Mobile Enterprise Resource Planning (ERP) apps are subtly different from most of the apps on your phone. They are the end-point to the service provided by the back-end application. Therefore, when considering a mobile ERP app, you need to think more about how you’re going to build and support it, and how it will keep pace with the changes in the ERP application and less about the appearance of your new mobile app. In other words, treat your mobile apps in the same way that you would a custom extension to your ERP system.
In general, ERP applications are not known for their engaging user interfaces; they are business applications, built to perform business functions, so how they look is a secondary consideration. The most important thing to consider is whether it has enough functionality to make it usable.
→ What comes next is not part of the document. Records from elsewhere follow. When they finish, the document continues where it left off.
MgYRh2SnSi (C2/m)

MgYRh2SnSi was derived from MgYRh2Ge2 (P-3m1) by replacing Ge by Sn, then replacing 50% of the Sn by Si in an ordered pattern.

The geometry is from r2SCAN (our DFT code, 500 eV cutoff) under symmetry constraints. Single-point runs followed with the hybrid HSE06 (our DFT code). Values from PBEsol (our DFT code) and the machine-learned potential PET-OMat-S follow a separate relaxation.

Computing times, on virtual CPUs of a shared AMD EPYC server
Method | k-points | One run
r2SCAN (our DFT code) | 8×8×8 | 3.3 min on 2 CPUs
r2SCAN (VASP) | 8×8×8 | not given
PBEsol (our DFT code) | 8×8×8 | 1.7 min on 2 CPUs
HSE06 (our DFT code) | 8×8×8 | 2.4 min on 16 CPUs
PET-OMat-S | n/a | under 1 s on 1 CPU
One run is the wall time to compute the 12-atom cell from scratch, at fixed geometry with those k-points, plus any analysis of its bands, orbitals and charges, which differs between methods.

HSE06 tends to make a metal's bands too wide and its moments too large, so a GGA is often nearer to measurement. The density of states is a broadened average over interpolated bands, and can be 20% or more from the value at the Fermi level itself.

The crystal is monoclinic (C2/m). Its primitive cell in fractional coordinates:
a, b, c = 4.267, 7.566, 8.179 Å; α, β, γ = 119.11°, 105.12°, 90°
Mg 0.75 0.75 0.5
Mg 0.25 0.25 0.5
Si 0.6439 0.9765 0.2877
Si 0.8561 0.5235 0.7123
Sn 0.1214 0.4534 0.2428
Sn 0.3786 0.0466 0.7572
Y 0.0055 0.9638 0.0109
Y 0.4945 0.5362 0.9891
Rh 0.8185 0.1654 0.6371
Rh 0.3251 0.6461 0.6501
Rh 0.1749 0.8539 0.3499
Rh 0.6815 0.3346 0.3629

At 0 K, PET-OMat-S finds no imaginary vibration in a supercell of 24 atoms. Its r2SCAN energy of mixing from MgYRh2Sn2 and MgYRh2Si2 in the P-3m1 structure is −15 meV/atom.

Property | Method and value
Formation energy (eV/atom) | r2SCAN gives −0.837, PBEsol gives −0.811, PET-OMat-S gives −0.784
Volume per atom (Å³) | r2SCAN gives 18.35, PBEsol gives 17.89, PET-OMat-S gives 18.58
Bulk modulus (GPa) | PET-OMat-S gives 97
Density of states within 0.4 eV of E_F (states/eV per atom) | r2SCAN gives 0.43, HSE06 gives 0.36, PBEsol gives 0.47

It has no band gap in r2SCAN. It has none in HSE06 either.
K2SnO2 (Immm)

K2SnO2 was modelled from Ag2PdO2 (Immm) by replacing Ag by K, then replacing Pd by Zn, then replacing Zn by Sn.

Method
Structure relaxed by PBEsol in the program VASP. Relaxed separately: the machine-learned potential MACE-MPA-0.

Computing times, on virtual CPUs of a shared server
Method | k-points | One run
PBEsol (VASP) | 12×12×12 | 2 min on 2 CPUs
MACE-MPA-0 | n/a | under 1 s on 1 CPU
One run is the wall time to compute the 5-atom cell from scratch, at fixed geometry with those k-points, plus any analysis of its bands, orbitals and charges, which differs between methods.

A machine-learned potential finds that this structure, once disturbed, distorts and gains at least 210 meV per atom.

Structure
data_K2SnO2
_symmetry_space_group_name_H-M 'Immm'
_symmetry_Int_Tables_number 71
_cell_length_a 3.431
_cell_length_b 5.3
_cell_length_c 11.102
_cell_angle_alpha 90
_cell_angle_beta 90
_cell_angle_gamma 90
loop_
_atom_site_label
_atom_site_fract_x
_atom_site_fract_y
_atom_site_fract_z
O1 0.5 0 0.1287
Sn1 0 0 0
K1 0 0 0.3212

K has 4 O at 2.71 to 2.74 Å; Sn has 4 O at 2.23 Å.

Properties
Method | Formation energy (eV/atom) | Volume per atom (Å³) | Bulk modulus (GPa) | Highest TO phonon at Γ (cm⁻¹)
PBEsol | −1.141 | 20.19 | n/a | n/a
MACE-MPA-0 | −1.182 | 21.98 | 28 | 312

It has no band gap in PBEsol.

Stability
At 0 K, local-orbital AM05 in the program SIESTA finds it unstable, with imaginary vibration at the zone centre (down to 292i cm⁻¹).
Rb3NbO4 (I4/mmm)

This crystal was derived from Li3NbO4 (I4/mmm) by replacing Li by Rb.

Quantum ESPRESSO relaxed the cell in PBEsol, with GBRV 1.5 ultrasoft PBEsol pseudopotentials, cutoffs of 45 Ry for the orbitals and 360 Ry for the density, and Gaussian smearing of 0.02 eV. A copy was also relaxed with the hybrid HSE06 (VASP) and the machine-learned potential MACE-MPA-0.

Computing times, on virtual CPUs of a shared AMD EPYC server
Method | k-points | One run
PBEsol (Quantum ESPRESSO) | 6×6×6 | 4.4 min on 2 CPUs
r2SCAN (VASP) | 6×6×6 | not given
TASK (VASP) | 6×6×6 | not given
Hartree-Fock (VASP) | 4×4×4 | not given
HSE06 (VASP) | 4×4×4 | not given
MACE-MPA-0 | n/a | under 1 s on 1 CPU
One run is the wall time to compute the 8-atom cell from scratch, at fixed geometry with those k-points, plus any analysis of its bands, orbitals and charges, which differs between methods. Semilocal runs correct the energies, forces and stresses of HSE06 (VASP) for a coarse k-mesh, and a single run's time leaves them out.

An atom moved by 0.9 Å as the cell relaxed, so its bonds may not be those that it was built with. A machine-learned potential finds that this structure, once disturbed, distorts and gains at least 585 meV per atom. The HSE06 k-mesh is coarse, which can put its gap about 0.05 eV off.

data_Rb3NbO4
_symmetry_space_group_name_H-M 'I4/mmm'
_symmetry_Int_Tables_number 139
_cell_length_a 4.861
_cell_length_b 4.861
_cell_length_c 12.151
_cell_angle_alpha 90
_cell_angle_beta 90
_cell_angle_gamma 90
loop_
_atom_site_label
_atom_site_fract_x
_atom_site_fract_y
_atom_site_fract_z
Rb1 0 0 0
Rb2 0 0.5 0.25
O1 0 0.5 0
O2 0 0 0.3464
Nb1 0 0 0.5

Property | Method and value
Band gap (eV) | PBEsol gives 0.10, HSE06 gives 1.04
Formation energy (eV/atom) | PBEsol gives −1.629, HSE06 gives −1.555, MACE-MPA-0 gives −1.663
Volume per atom (Å³) | PBEsol gives 17.94, HSE06 gives 18.42, MACE-MPA-0 gives 18.86
Bulk modulus (GPa) | MACE-MPA-0 gives 67
Shear modulus (GPa) | MACE-MPA-0 gives 31
Debye temperature from elasticity (K) | MACE-MPA-0 gives 328

The PBEsol gap is so narrow that the bands may be crossed or inverted. Hartree-Fock typically makes a semiconductor's gap 5.9 eV too wide. Hartree-Fock in the program VASP disagrees on the band gap, giving 8.91 eV.

At 0 K, PBEsol finds it unstable, with imaginary vibration at the zone centre (down to 634i cm⁻¹).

The first thing to do is work out who will most benefit from the app. Think about people who work away from a desk, for example service engineers (one of the more obvious ones that come to people’s mind when thinking mobile), warehouse operatives, accommodation managers. The accommodation manager example come from Claremont’s existing client base where we specialize in property management solutions. The accommodation managers are the first point of contact between the organisation and the customer, therefore they will need mobile functions that take real actions. Some examples would be the ability to update a customer’s account, take a payment, update a bad debt repayment plan etc. If the employee can do these transactions on the spot, that’s all good for the customer relationship.
Once you’ve chosen your role, you need to be very specific about what the app should do, for example stock-taking or placing a sales order. Users should be able to perform the function in less than 45 seconds – any longer and the process becomes frustrating (and people start to think you’re looking at Facebook).
The question then becomes whether to buy or build or download for free.
There are lots of 3rd party apps out there for common business functions such as approvals and ordering and if these fit your needs out of the box then great! Pay-up, download and off you go.
If you are an Oracle ERP user then your ERP module license may well include the use of mobile applications at no extra cost. This is certainly the case for E-Business users where mobile Inventory, Approvals, Expenses, Timecards, Field Service and Procurement are all available from the iStore.
Note: some patching and secure connectivity setup is required to connect these apps to your servers, but at least you’re not going to spend money developing anything. One final word of warning on the E-Business Apps: you cannot customise them.
However, if you’re going to build something yourself. Here are some options:
The advantages of building your own app are that you can code in the device’s own language and create highly polished apps. The disadvantages are that you need skills in the specific languages, such as Java (Android apps) and Objective C (iOS apps). The alternative is to pay someone else to build it for you . For this you don’t need the skills, just the money, but you will also have to pay support costs once the app is live. You’ll then need to think about how you’re going to support these apps going forward.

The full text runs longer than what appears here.